Prototyping Is an Invaluable Core Competency and a Necessary Practice for Organizations
Cultivating Experimentation As A Common Practice Builds Resilience
By Jesse Bourns, COO at Ajah
“Fail faster to succeed sooner.” -IDEO Founder David Kelley
I see a lot of organizations get stuck trying to change how they manage their information and data—they focus so much on being perfect that projects never get launched and nothing gets implemented. Granted, this approach won’t always fail. Let’s say your organization needs a new finance system. It’s a more common problem that’s already well understood, so it's fairly straightforward to implement—you can plan, design, select and implement. But in many cases, especially for social purpose organizations, the needs are more complex and the end state of what’s being implemented isn’t clear.
For example: your organization needs systems for gathering data and evidence about its programs, then needs to extract learnings from those programs and use them to adapt and improve—even that sentence is complicated. The need and problem are clear, but the mechanics of how they’re addressed are unknowns. No matter how carefully you design and plan, you’ll be making assumptions throughout—and that creates risks. Those mechanics will be what makes the system functional or disastrous. These more complex needs emerge everywhere—in deceptively “simple” areas too.
When you don’t yet know what the end state looks like, your organization needs to be able to experiment and explore in order to develop approaches that will work. That sounds easy, but it’s really common for organizations to struggle with this. Yes, your gut feeling is probably right—it really does take your organization a long time to do new things, even when they seem so small.
Fundamentally, this is usually because organizations and their staff are missing prototyping as a competency. Tell-tale signs of this are that tools never seem to “launch,” staff default to creating committees and teams, and there’s a general sense that change won’t happen without adopting another “enterprise” project. It’s ok, and probably preferable, to build interim spreadsheets before launching giant technology projects. An organization that can build those spreadsheets will be more agile—you just need some structure and discipline to prevent it from getting out of hand.
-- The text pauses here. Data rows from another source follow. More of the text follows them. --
formula & symmetry & case & functional & remark & result \\
\hline
ordered ZrTa$_{0.5}$Nb$_{0.5}$Ni$_{2}$Ge$_{4}$ & I4mm & - & HISS & doubtful: it includes the strain energy of another functional's geometry & ΔE$_{mix}$ vs. P4mm ZrNbNi$_{2}$Ge$_{4}$ and P4mm ZrTaNi$_{2}$Ge$_{4}$ 29.08 meV atom⁻¹ \\
Ti$_{2}$NbSn & Fm$\bar{3}$m & In replacing Sn (InSn), 1 in 8 & PET-OMAD-S (machine-learned potential) & - & energy of substitution 0.62 eV \\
Simulation summary

At the DFT-PBEsol level, CdMg3Se3Te (space group R3m) shows a softest optical mode frequency at q = 0 (negative if unstable) of 49.72 cm-1, a mean electronic dielectric constant ε_∞ of 5.626 and an isotropically averaged refractive index n(λ → ∞) of 2.372.
At the hybrid DFT (HSE06) level, hexagonal ordered NaZnP0.5As0.5 (space group P-6m2, no. 187) shows a calculated direct band gap of 1.536 eV.
According to HSEsol+SOC, TaRh2 (space group Cmmm) has a volume of 14 Å³ per atom.
According to HSE12s, tetragonal Au2CdSnTe4 (gold cadmium tin telluride) (space group I-42m, no. 121) has an electronic density of states near the Fermi level (within about 0.2 eV) of 0.018 states/eV per atom.
According to DFT-PBEsol, orthorhombic Ti3SeS (space group Cmcm, no. 63) has a calculated electronic band gap of 0.0 eV.
According to DFT (r2SCAN), FrK2I2Br (space group Cm) has a volume of 47 Å³ per atom.
At the r²SCAN+rVV10 level, rhombohedral KTlSr2Br6 (potassium thallium strontium bromide) (space group R3, no. 146) shows a volume of 38 Å³ per atom.
At the DFT (r2SCAN) level, monoclinic ordered Sn0.5Ge0.5Se2 (space group C2, no. 5) shows a maximum zone-centre vibrational frequency of the computational cell of 295.5 cm-1 and a mixing enthalpy with respect to I-42d GeSe2 and I-42d SnSe2 of -1.800 meV atom⁻¹.
According to hybrid DFT (HSE06), rhombohedral ordered Ga0.5Al0.5As (space group R3m, no. 160) (on the lattice of GaAlP2) has a calculated direct band gap of 1.383 eV.
At the HISS level, In2Ga3P3Te2Se (space group Pmm2) shows a volume of 25 Å³ per atom.
At the revM11 level, rutile germania shows a calculated direct band gap of 9.679 eV. Experiment gives it an optical gap of 5.35 eV (rutile, direct-allowed transition).
According to DFT-PBEsol, trigonal Ti6O (titanium oxide) (space group P-31m, no. 162) (-2% uniaxial strain along [11-20]) has a volume of 15 Å³ per atom. In experiments on unstrained Ti6O (P-31m), the volume is 15.43 Å³/atom (diffraction).
At the hybrid DFT (HSE06) level, tetragonal Pb2CuO2F2 (space group I4/mmm, no. 139) (on the lattice of Ba2CuO2F2) shows a softest optical mode frequency at q = 0 (negative if unstable) of -104.3 cm-1.
At the DFT (r2SCAN) level, Ni2STe (space group P-4m2) shows an electronic density of states near the Fermi level (within about 0.2 eV) of 0.842 states/eV per atom and an average Fermi velocity of 3.439 10⁵ m/s.
According to PBEsol+D3(BJ), monoclinic NaLiZnGeSe4 (space group Pc, no. 7) has a volume of 24 Å³ per atom.
At the DD-r²SCANH level, rhombohedral Ag2PtF6 (silver platinum fluoride) (space group R-3, no. 148) (+0.75% shear strain between [1-100] and [0001]) shows a calculated direct band gap of 6.232 eV.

Honestly, when people complain about “shadow” spreadsheets it’s probably because the organization can’t reliably implement improvements and make progress, and those shadow systems are just guerilla prototyping that is often helping your staff with their work:
By not cultivating and enabling prototyping, an organization is missing out on a valuable enabler/opportunity for digital transformation and general agility. On the surface, prototypes might seem to create only small changes—but in reality, they actually develop new pieces of infrastructure that can be leveraged for more rapid improvement and adaptation. A simple touchpoint where you ask a partner one standard question can eventually evolve into a sophisticated learning practice—or a fairly “boring” tracking sheet will eventually be a core part of an integration between different systems or departments.
Again, this needs to be balanced against the “Wild West” risks it creates where everyone does their own thing and there’s no centralized authority for core systems. But that balance can be achieved through standards of practice, discipline, and good mandates, as well as clarity over when and where this kind of approach can work.
Bottom line: organizations that can prototype are better equipped for problem-solving and will likely make more progress in transforming their practices. People in the organization will develop a new competency and acquire skills that allow them to develop creative solutions to complex challenges faster. If your organization isn’t intentionally cultivating this core competency (or to the extent that it doesn’t do that) success will be that much harder to achieve.